Re: Cock-ups in command

From: Mark Galeotti <mark_at_...>
Date: Thu, 21 Jul 2005 12:26:43 -0000

Oh, certainly, and to be honest, I wasn't directing my comments against Jeff -- quite the opposite, as I think his Soprano analogy works very well. Everyone has the authority they can get away with asserting, and it lasts so long as they can force, persuade, inspire, bluff, cajole and buy people to accept it!

It's more that I have an instinctive dislike of essentially anachronistic words such as hierarchy (with our modern mental baggage around it) and even second in command.

One approach perhaps worth considering is that in a way there are two kinds of authority at work.

  1. Directive. Broyan gives me an order, and I do what he says. However, in the absence of any specific orders (or when I think Broyan's too busy), I do my own thing.
  2. Affiliative. I regard myself as Broyan's man: not only do I obey when he gives me an order, I try to do what I think Broyan would want me to do, and I check with him before doing anything major.

Many of the people paying lipservice to Broyan's kingship in WW will be 'commanded' by him in the former manner (when they obey him at all), while there are those directly beholded to him, or who simply accept the need to subordinate themselves to a single figure, who fit into the latter.

> I still think one reason
> Gyffur obeys Broyan is because he's scared of him!

I must confess that I like this idea. And not just because Broyan has seen through to his touch-feely soul. No, I like the idea that Broyan has a dark, brooding core and that in many ways, Shepelkirt has been the making and salvation of him. Without such an external enemy to focus his inner angers against and to give him a cause around which to rally people, then perhaps he might have slipped into the worst ways of an Orlanthi king, the bully who treats 'No one can make me do anything' as a commandment more pressing and liberating that the others which ought to counter-balance it.

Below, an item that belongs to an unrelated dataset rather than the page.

{"compound": "a single Cu adatom on Zr(0001)", "method": "DFT-PBEsol", "distance to the nearest Zr atom (at the easiest hop's saddle) [Å]": 2.59, "height above the clean surface's outermost atom (at the easiest hop's saddle) [Å]": 1.84, "magnitude of its Hirshfeld spin moment (at the easiest hop's saddle) [μB]": 0.00}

To an extent, in this -- entirely fanciful and personal -- vision of Broyan, he is thus shaped not so much by his inner virtues as by the need to live up to the myths and expectations of those around him. And that may be an answer as why he does something so noble, heroic but irrational and dangerous, as teleport onto the Bat: because it's what people would expect of him.

Just a couple of thoughts.

BTW, I'll be away from my computer for the next few days, so don't think a lack of response means a lack of interest!